## WORK ORDER
Beneath this instruction is a block of data; output from it exactly the lines that run from the one containing "According to DFT" through the one containing "At the DFT (PBE)", inclusive.

Saved entries:
-- Opening Marker --
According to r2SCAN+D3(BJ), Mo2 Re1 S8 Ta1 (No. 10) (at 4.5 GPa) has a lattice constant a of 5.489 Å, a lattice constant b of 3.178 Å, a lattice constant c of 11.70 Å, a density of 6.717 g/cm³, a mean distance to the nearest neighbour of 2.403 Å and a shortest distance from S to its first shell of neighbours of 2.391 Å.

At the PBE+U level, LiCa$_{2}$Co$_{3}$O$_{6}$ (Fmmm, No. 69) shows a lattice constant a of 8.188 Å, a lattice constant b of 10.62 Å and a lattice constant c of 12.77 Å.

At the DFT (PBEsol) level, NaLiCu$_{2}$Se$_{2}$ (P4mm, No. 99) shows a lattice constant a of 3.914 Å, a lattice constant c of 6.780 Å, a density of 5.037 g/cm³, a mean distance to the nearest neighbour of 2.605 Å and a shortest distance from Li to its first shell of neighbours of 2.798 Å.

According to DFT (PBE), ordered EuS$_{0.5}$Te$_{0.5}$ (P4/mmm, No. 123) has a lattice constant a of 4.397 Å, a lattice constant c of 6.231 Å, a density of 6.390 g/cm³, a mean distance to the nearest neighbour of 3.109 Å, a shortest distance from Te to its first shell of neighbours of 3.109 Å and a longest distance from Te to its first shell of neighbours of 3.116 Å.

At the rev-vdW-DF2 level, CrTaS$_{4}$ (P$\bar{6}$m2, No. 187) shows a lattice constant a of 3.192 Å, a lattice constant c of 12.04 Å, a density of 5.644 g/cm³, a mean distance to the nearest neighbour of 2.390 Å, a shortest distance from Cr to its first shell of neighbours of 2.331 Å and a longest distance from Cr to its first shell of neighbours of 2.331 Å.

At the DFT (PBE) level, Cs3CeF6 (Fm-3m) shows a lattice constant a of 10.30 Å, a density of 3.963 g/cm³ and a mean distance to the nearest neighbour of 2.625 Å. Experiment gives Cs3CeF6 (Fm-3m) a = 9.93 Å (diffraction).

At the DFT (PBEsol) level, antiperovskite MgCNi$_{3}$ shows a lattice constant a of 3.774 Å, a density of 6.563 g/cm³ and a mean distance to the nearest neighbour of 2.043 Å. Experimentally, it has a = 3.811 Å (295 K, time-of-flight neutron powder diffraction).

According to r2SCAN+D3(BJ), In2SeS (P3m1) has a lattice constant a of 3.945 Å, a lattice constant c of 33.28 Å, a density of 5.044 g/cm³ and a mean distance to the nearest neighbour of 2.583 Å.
-- Closing Marker --
## SOLVED EXERCISE
According to DFT (PBE), ordered EuS$_{0.5}$Te$_{0.5}$ (P4/mmm, No. 123) has a lattice constant a of 4.397 Å, a lattice constant c of 6.231 Å, a density of 6.390 g/cm³, a mean distance to the nearest neighbour of 3.109 Å, a shortest distance from Te to its first shell of neighbours of 3.109 Å and a longest distance from Te to its first shell of neighbours of 3.116 Å.

At the rev-vdW-DF2 level, CrTaS$_{4}$ (P$\bar{6}$m2, No. 187) shows a lattice constant a of 3.192 Å, a lattice constant c of 12.04 Å, a density of 5.644 g/cm³, a mean distance to the nearest neighbour of 2.390 Å, a shortest distance from Cr to its first shell of neighbours of 2.331 Å and a longest distance from Cr to its first shell of neighbours of 2.331 Å.

At the DFT (PBE) level, Cs3CeF6 (Fm-3m) shows a lattice constant a of 10.30 Å, a density of 3.963 g/cm³ and a mean distance to the nearest neighbour of 2.625 Å. Experiment gives Cs3CeF6 (Fm-3m) a = 9.93 Å (diffraction).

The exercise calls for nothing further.